More than a year has gone by since the re-imposition of floor price on stocks. During this time, investors have navigated various economic challenges. The assets, which they wanted to see not going below a certain value [through artificial means], have remained illiquid, preventing them from encashing those.
That had varied outcomes. Investors might have failed to grab lucrative investment opportunities had they come across any. Or, they could not sell assets in an emergency. Or, they might have had to shelve plans for which they were expecting funds from the stock market.
Exposures to such scenarios, I am sure, have changed investors' perceptions of the value of their assets that they see on paper. And, they have developed a pessimistic sentiment about the market.

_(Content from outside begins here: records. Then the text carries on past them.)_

Relaxed structures: Im-3m Mo(111) on F-43m ZnS(111)B

3 cells of Mo(111) on 4 of ZnS(111)B, with [11-2] along [10-1]; the film is strained by −1.5% and −1.5% in the plane and +1.3% along its normal. The learned potential PET-MAD placed the film on the substrate, for up to three pairs of terminations. DFT then relaxed up to 6 Å on each side of the interface, with the rest of the substrate held and the rest of the film rigid, and the same atoms of each slab alone.

The interface (Mo39S32Zn32), relaxed in r2SCAN+rVV10:
103
Lattice="7.595 0 0 3.7975 6.5775 0 0 0 50.4" pbc="T T F"
S 5.033 0.703 7.029
Zn 3.96 1.877 8.622
Zn 9.3 5.765 8.631
Zn 7.683 2.244 9.329
S 2.047 3.372 9.385
Zn 5.662 5.463 9.597
S 7.522 0.006 9.726
S 5.664 3.227 9.723
S 7.532 6.544 9.996
Zn 1.961 3.324 11.813
Zn 7.583 0.013 12.076
Zn 5.701 3.275 12.075
Zn 7.558 6.557 12.252
S 1.864 1.172 12.823
S 7.644 4.317 12.823
S 3.797 4.386 12.803
S 5.692 1.096 12.863
Zn 1.899 1.096 15.154
Zn 5.696 1.096 15.154
Zn 3.798 4.385 15.154
Zn 7.595 4.385 15.154
S 3.798 2.192 15.929
S 7.595 2.192 15.929
S 5.696 5.481 15.929
S 9.494 5.481 15.929
Zn 3.798 2.192 18.255
Zn 7.595 2.192 18.255
Zn 5.696 5.481 18.255
Zn 9.494 5.481 18.255
S 0 0 19.03
S 3.798 0 19.03
S 1.899 3.289 19.03
S 5.696 3.289 19.03
Zn 0 0 21.355
Zn 3.798 0 21.355
Zn 1.899 3.289 21.355
Zn 5.696 3.289 21.355
S 1.899 1.096 22.131
S 5.696 1.096 22.131
S 3.798 4.385 22.131
S 7.595 4.385 22.131
Zn 1.899 1.096 24.456
Zn 5.696 1.096 24.456
Zn 3.798 4.385 24.456
Zn 7.595 4.385 24.456
S 3.798 2.192 25.231
S 7.595 2.192 25.231
S 5.696 5.481 25.231
S 9.494 5.481 25.231
Zn 3.727 2.128 27.535
Zn 7.685 2.168 27.536
Zn 5.671 5.576 27.536
Zn 9.492 5.483 27.621
S 5.694 3.291 28.047
S 7.595 0.034 28.415
S 1.923 3.272 28.414
S 7.564 6.565 28.414
Zn 5.691 3.295 30.223
Zn 0.459 0.232 30.771
Zn 3.368 0.294 30.767
Zn 1.857 2.771 30.768
S 5.616 1.135 31.329
S 7.602 4.305 31.327
S 3.858 4.439 31.329
Mo 1.899 1.095 32.833
Mo 5.693 3.293 32.837
Mo 9.488 5.482 32.8
Mo 4.391 1.097 33.557
Mo 8.242 3.263 33.558
Mo 4.442 5.516 33.557
Mo 6.954 1.103 34.511
Mo 3.164 3.293 34.513
Mo 6.955 5.481 34.512
Mo 9.49 5.483 35.345
Mo 1.894 1.099 35.435
Mo 5.691 3.289 35.374
Mo 4.425 1.094 36.328
Mo 8.227 3.287 36.329
Mo 4.428 5.484 36.328
Mo 6.949 1.094 37.228
Mo 3.165 3.298 37.228
Mo 6.966 5.473 37.228
Mo 1.895 1.097 38.155
Mo 5.692 3.289 38.155
Mo 9.49 5.482 38.155
Mo 4.427 1.096 39.117
Mo 8.225 3.288 39.117
Mo 4.427 5.481 39.117
Mo 6.96 1.096 40.016
Mo 3.162 3.289 40.016
Mo 6.96 5.481 40.016
Mo 1.897 1.095 40.928
Mo 5.695 3.287 40.928
Mo 9.492 5.479 40.928
Mo 4.429 1.096 41.927
Mo 8.227 3.288 41.927
Mo 4.429 5.481 41.927
Mo 6.96 1.096 42.692
Mo 3.163 3.289 42.692
Mo 6.96 5.481 42.692
Mo 1.898 1.095 43.416
Mo 5.695 3.287 43.416
Mo 9.493 5.479 43.416

The strained slab of Im-3m Mo(111) alone (Mo39), relaxed in r2SCAN+rVV10:
39
Lattice="7.595 0 0 3.7975 6.5775 0 0 0 24" pbc="T T F"
Mo 1.888 1.109 6.725
Mo 5.685 3.302 6.725
Mo 9.483 5.494 6.725
Mo 4.422 1.105 7.472
Mo 8.219 3.297 7.472
Mo 4.422 5.49 7.472
Mo 6.953 1.106 8.221
Mo 3.155 3.299 8.221
Mo 6.953 5.491 8.221
Mo 1.892 1.102 9.221
Mo 5.689 3.294 9.221
Mo 9.487 5.487 9.221
Mo 4.422 1.104 10.12
Mo 8.22 3.297 10.12
Mo 4.422 5.489 10.12
Mo 6.956 1.101 11.07
Mo 3.159 3.293 11.07
Mo 6.956 5.486 11.07
Mo 1.891 1.103 11.991
Mo 5.689 3.296 11.991
Mo 9.486 5.488 11.991
Mo 4.424 1.102 12.953
Mo 8.221 3.294 12.953
Mo 4.424 5.487 12.953
Mo 6.956 1.103 13.852
Mo 3.159 3.295 13.852
Mo 6.956 5.488 13.852
Mo 1.893 1.101 14.765
Mo 5.691 3.293 14.765
Mo 9.489 5.486 14.765
Mo 4.425 1.102 15.764
Mo 8.223 3.294 15.764
Mo 4.425 5.487 15.764
Mo 6.957 1.103 16.529
Mo 3.159 3.295 16.529
Mo 6.957 5.488 16.529
Mo 1.894 1.101 17.252
Mo 5.692 3.293 17.252
Mo 9.489 5.486 17.252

What is more damaging is that such sentiment will only spread and intensify with time across the class of investors. The other day a national daily reported on how illiquid investments in securities have been eating into banks' profits. These investments were actually from deposits in banks. Lower profits resulted in lower dividends to shareholders. Representatives from banks said they would not risk investing in stocks any further in a stagnant market.
The market is a place where the value of assets -- a stock for example -- is determined by people's perceptions. No good or service that is worth Tk 100 now can be Tk 120 the next day. In terms of quality or material, nothing changes. What changes is people's perceptions about it -- maybe because of an earnings disclosure or the outcome of a business deal or a lawsuit. So, when investors think a stock is good to invest in, they put bets on it. As demand goes up surpassing the supply, the stock price climbs. The situation takes a reverse turn when a stock is thought to be a bad investment.

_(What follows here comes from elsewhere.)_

Relaxed structures: HfTiCl8

In HfTiCl8, one Ti atom in 4 was replaced by V, Zr or Nb. All runs used one cell of 40 atoms, in which the atoms and the lattice relaxed.

V substituting for Ti in HfTiCl8 (P2), 1 in 4, spin-polarized, relaxed in PBE+D3(BJ):
{"group": "C2", "cell": {"a": 14.443, "b": 14.612, "c": 12.131, "beta": 124.82}, "sites": [["Cl", "4c", 0.1096, 0.4393, 0.2365], ["Cl", "4c", 0.1103, 0.5531, 0.9947], ["Cl", "4c", 0.1116, 0.9429, 0.2358], ["Cl", "4c", 0.112, 0.4434, 0.7356], ["Cl", "4c", 0.1127, 0.9441, 0.7358], ["Cl", "4c", 0.1136, 0.0521, 0.4932], ["Cl", "4c", 0.1147, 0.0505, 0.9949], ["Cl", "4c", 0.115, 0.551, 0.4957], ["Cl", "4c", 0.1205, 0.8226, 0.5094], ["Cl", "4c", 0.1206, 0.3217, 0.5096], ["Cl", "4c", 0.1207, 0.8214, 0.0098], ["Cl", "4c", 0.1215, 0.3316, 0.0104], ["Cl", "4c", 0.1286, 0.6813, 0.768], ["Cl", "4c", 0.1289, 0.1828, 0.2622], ["Cl", "4c", 0.1304, 0.1836, 0.7682], ["Cl", "4c", 0.1336, 0.6816, 0.2687], ["Hf", "4c", 0.0003, 0.0807, 0.751], ["Hf", "4c", 0.0035, 0.5789, 0.2518], ["Ti", "2a", 0, 0.9169, 0], ["Ti", "2b", 0, 0.4171, 0.5], ["Ti", "2b", 0, 0.918, 0.5], ["V", "2a", 0, 0.423, 0]]}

This entire process of stock price determination has remained halted, slowly eroding the confidence of the same investors who might have heaved a sigh of relief when the floor price was imposed.
The chairman of the Bangladesh Securities and Exchange Commission (BSEC) repeatedly said the price restriction would not be lifted until the economy returned to a sort of normality.
That means he has been looking forward to a time when the pressure on the foreign exchange reserves would ease, inflation would calm down, and a favourable business environment would prevail. Such a scenario is not yet on the horizon.
As time stretches on, investors will get impatient with the market. New companies will also not be willing to get listed unless they have an ill motive. The market has been a witness to many incidents when company owners siphoned off money raised through an initial public offering and fled the country.  
Against this backdrop, whenever investors will get the opportunity to leave the market they will.
They have already shown reluctance to inject fresh funds into listed securities. They do not have any tool to help them decide if a stock is cheap or expensive at the floor price even after the company has revealed a remarkable profit growth. This is because the stock has had no momentum for months. When you look at a graph, what you see is a straight line (in most cases). No ups and downs. The stock has hardly shown any sign of existence. It is now like a human being with no heartbeats.
Many of the investors wanting to dispose of holdings at floor price in the event of a financial crisis are finding no buyers these days. On the other hand, some buyers, who expect to make gains in the immediate future, might find the present moment an opportune one.
Hence, the driving forces of the market -- demand and supply -- have largely been replaced by a mix of despair, shock, and fading hopes.
The dimming hopes will be finally extinguished if the present situation continues for long.
The mutual fund industry can be a good example here. Policies once thought to be in favour of fund managers eventually have gone against them. Investors have turned away from MFs though some mutual funds are earning well and give good returns. Now, we see most MFs trade at lower than the face value and their assets are much higher than the market value.
We learn a good lesson here; it is hard to repair a tainted image.